Timothy and Titus were companions of St.Paul on his missionary journeys and he saw them continuing his mission. Timothy was given leadership of the church at Ephesus; Titus assumed leadership of the church in Crete. We have Paul’s letters to them: two letters to Timothy and one letter to Titus.
Like Jesus, Paul never saw himself acting alone; he looked for others to share his ministry and continue it; that’s why we celebrate the feast of Timothy and Titus on January 26th, the day after the feast of Paul’s conversion.
Some mistakingly consider Paul the founder of the Christian faith rather than Jesus. He’s not.
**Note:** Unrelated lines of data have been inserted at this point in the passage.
First-principles data

* low-density amorphous InGaZnO<sub>4</sub> (4.75 g/cm³) with one O atom replaced by N, parent site O, CN = 3: Ga (1.80 Å), Zn (1.91 Å), Zn (2.10 Å): DD-PBE0 (remark: a learned potential made the glass; not checked against measurements, and a related check on crystals missed; a single hole may be bound too weakly; one site in one model) effective correlation energy U_eff 1.02 eV
* Si vacancy near the SiO<sub>2</sub>/4H-SiC(0001) and (000-1) interfaces, SiO<sub>2</sub> on Si-face 4H-SiC(0001), interface 1, 5.8 Å deep in the 4H-SiC, site with 4 C neighbours: DFT-HSE06 (remark: one site in one model; this method missed its lab check) effective correlation energy U_eff at charge state -2 0.81 eV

At the GGA-PBE level, Al2AsP [P-4m2] shows an enthalpy of mixing ΔH_mix from the F-43m end members AlP and AlAs of 9.029 meV per atom.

Computed values

B11 TiAg, -1.6% uniaxial deformation along [110] / hybrid DFT (HSE06) / theoretical E$_g$ 0.00 eV
LiCd$_2$GaS$_4$ in No. 82 / GLLB-SC / theoretical E$_g$ 3.52 eV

Computed values

DFT-r2SCAN predicts that orthorhombic Nb3MoN6 (Pmc21, No. 26) has a bulk modulus B of 330 GPa.
DFT-r2SCAN gives trigonal Pt2Ga3 (P-3m1, No. 164) a bulk modulus B of 152 GPa.
DFT-r2SCAN predicts that LiNiBi (P-62m) has a bulk modulus B of 69 GPa.
r2SCAN+D4 gives BiO(IO3) (Pca21) a bulk modulus B of 62 GPa.
r2SCAN+rVV10 predicts that orthorhombic LiAlTe2 (Pna21, No. 33) has a bulk modulus B of 31 GPa.
DFT-r2SCAN gives monoclinic RbHf6N8 (P2/m, No. 10) a bulk modulus B of 111 GPa.
DFT-r2SCAN predicts that tetragonal HfTiAl2 (I4/mmm, No. 139) has a bulk modulus B of 117 GPa.
DFT-r2SCAN predicts that orthorhombic LiIr3O6 (Pnnm, No. 58) has a bulk modulus B of 253 GPa.
r2SCAN+rVV10 gives trigonal Ca8MgCd3As4Te6 (P-3m1, No. 164) a bulk modulus B of 48 GPa.
DFT-r2SCAN gives Ru2TiAl (I4/mmm) a bulk modulus B of 227 GPa.
DFT-r2SCAN gives HfZr2CTe (Pnma) a bulk modulus B of 114 GPa.
r2SCAN+rVV10 gives Bi2Ga4O9 (Pbam) a bulk modulus B of 108 GPa. When it is measured, the bulk modulus is 102 GPa (synchrotron powder XRD in diamond anvil cell).
r2SCAN+rVV10 predicts that orthorhombic Li2Ge2O5 (Ccc2, No. 37) has a bulk modulus B of 72 GPa.
r2SCAN+rVV10 predicts that rhombohedral SrY2Al2Ge2Te3 (R3m, No. 160) has a bulk modulus B of 36 GPa.
DFT-r2SCAN gives cubic Pa3P4 (I-43d, No. 220) a bulk modulus B of 134 GPa.
r2SCAN+rVV10 gives orthorhombic K2SiAs2 (Ibam, No. 72) a bulk modulus B of 26 GPa.
r2SCAN+rVV10 predicts that cubic Cd27Te19Se8 (F-43m, No. 216) has a bulk modulus B of 37 GPa.
DFT-r2SCAN gives cubic Co2HfSi (Fm-3m, No. 225) a bulk modulus B of 205 GPa.
r2SCAN+rVV10 predicts that tetragonal AgPbBiO2Te (P4/nmm, No. 129) has a bulk modulus B of 52 GPa.
r2SCAN+rVV10 predicts that cubic LiCdAl3As4 (P-43m, No. 215) has a bulk modulus B of 68 GPa.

Yes, he’s a strong personality, as his letters and missionary journeys make clear, but his faith came from the Risen Christ, who revealed himself to him through the scriptures and heavenly signs.
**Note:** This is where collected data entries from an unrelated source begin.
Computed values

| crystal | symmetry | system | theory | remark | electron band mass [m_e] | lab value |
|---|---|---|---|---|---|---|
| Al5B2P7 | Imm2 | +3% biaxial strain in the (001) plane | mBJ | - | 0.43 | - |
| BaTiO3 | Pm-3m | using the PbTiO3 cell parameters | RPBE | - | 0.60 | unstrained BaTiO3 (phase not stated): electron mass = 10 m_e (smallest effective mass, slightly oxygen-deficient) |
| ScInO3 | C2/m | - | DFT-PBEsol | - | 0.41 | - |
| MgSn2ZnO4 | I4mm | - | PBE+D3 | doubtful | 0.53 | - |
| BaSrHfSnO6 | P42/mmc | - | DFT-PBEsol | - | 0.34 | - |
| Sc2InAl2N5 | Immm | - | DFT-r2SCAN | - | 0.70 | - |
| Ga2AlAs3 | P3m1 | - | WC | - | 0.04 | - |
| CdHg2Zn5Te8 | Pm | - | DFT-PBE | - | 0.07 | - |
| SnS2 | I-42d | - | revPBE | - | 0.31 | - |
| wurtzite SiGe | P63mc | +4.5% biaxial strain in the (0001) plane, other dimensions held | GFN1-xTB (tight binding) | - | 0.14 | - |
| Mg7PbSe6Te2 | Amm2 | - | DFT-PBEsol | - | 0.55 | - |
| Ga2AlP3 | P3m1 | - | DFT-PBEsol | - | 0.36 | - |
| GeSi7 | R3m | -1% (0001) biaxial strain | DFT (LDA) | - | 0.27 | - |
| LiVF3 | R-3 | -0.5% (0001) biaxial strain | WC | doubtful | 4.87 | - |
| BaSrP4O12 | P2/m | - | RPBE | - | 0.55 | - |
| Rb5AuSe3 | P-62m | on the lattice of Rb5AgSe3 | DFT-PBE | - | 0.25 | - |
| GeSi3O8 | C2 | (001) plane strained biaxially by +2%, remaining dimensions unchanged | PBE+D3(BJ) | - | 0.62 | - |
| In2GaAlO6 | P-6m2 | using the Sc2GaAlO6 cell parameters | DFT-PBEsol | - | 0.25 | - |
| MgCdSn2O4 | Pm | - | rev-vdW-DF2 | - | 0.46 | - |
| LiLaSn2O6 | Fm-3m | - | WC | - | 0.20 | - |
| Y3In2Al2GaN8 | Cm | - | DFT-PBEsol | - | 0.49 | - |
| Ge3SiO8 | P2 | -1% (001) biaxial strain | DFT-PBE | - | 0.26 | - |
| LaTeCl | P4/nmm | -2.4% uniaxial deformation along [110] | DFT-PBEsol | - | 0.39 | - |
| m-Li2ZrO3 | - | -0.5% (001) biaxial strain | RPBE | - | 0.76 | - |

Calculated properties

compound & space group & functional & result \\
\hline
LuAP (lutetium orthoaluminate) & - & r2SCAN & lattice thermal conductivity along the most conductive direction at room temperature (BTE, r2SCAN) 11.50 W m-1 K-1 \\
InSbSe & No. 6 & r²SCAN+rVV10 with the gap of HSE06, with independent particles & n$_{max}$ at 1550 nm 3.04 \\
LaSn$_{2}$ & No. 65 & r2SCAN & net magnetization 0.00 μB/atom \\
LuZr$_{2}$N$_{3}$ & No. 164 & r2SCAN & net magnetization 0.00 μB/atom \\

The church isn’t his or Peter’s church or Apollo’s; it’s the church of Jesus Christ, the Word of God, Paul says.
Serve the church, he urges Timothy and Titus. Be “slaves of Christ,” like him they are “not to be served, but to serve.” ( Philippians 1,1)
Be shepherds to the whole flock in your care, Paul says. The old, the young, men and women, the sick and the well– all belong to the church. Jesus Christ came to love and care for them all. Be like Jesus to them.
Still true for ministers in the church today, isn’t it?
The church given into the care of Timothy and Titus was a church in transition. Paul and the other apostles were ending their work; the roles of bishops, priests and other ministries begin to evolve. The notes in the New American Bible–always worth reading–point to the changing nature of these offices as Timothy and Titus take on the work of Paul, now a prisoner in Rome.
Timothy and Titus were given “apostolic virtues” by God to continue the work of Paul and the other apostles, the opening prayer of their feast says. May we “merit to reach our heavenly homeland” by “living justly and devoutly in this present age.” Now it’s our turn to continue what they did: “Go into all the world, and proclaim the gospel. I am with you always, says the Lord.”
Like the two followers of Paul, we have to hold on to what we were given by the apostles and bring that gift to our world.
I see in American Bible notes that the deacons Paul refers to in I Timothy 3, 8-13 may include women as well as men. “This (deacons) seems to refer to women deacons, but may possibly mean the wives of deacons. The former is preferred because the word is used absolutely…”
Why not today? We need women in roles of leadership. I have some in mind who would fit the role very well.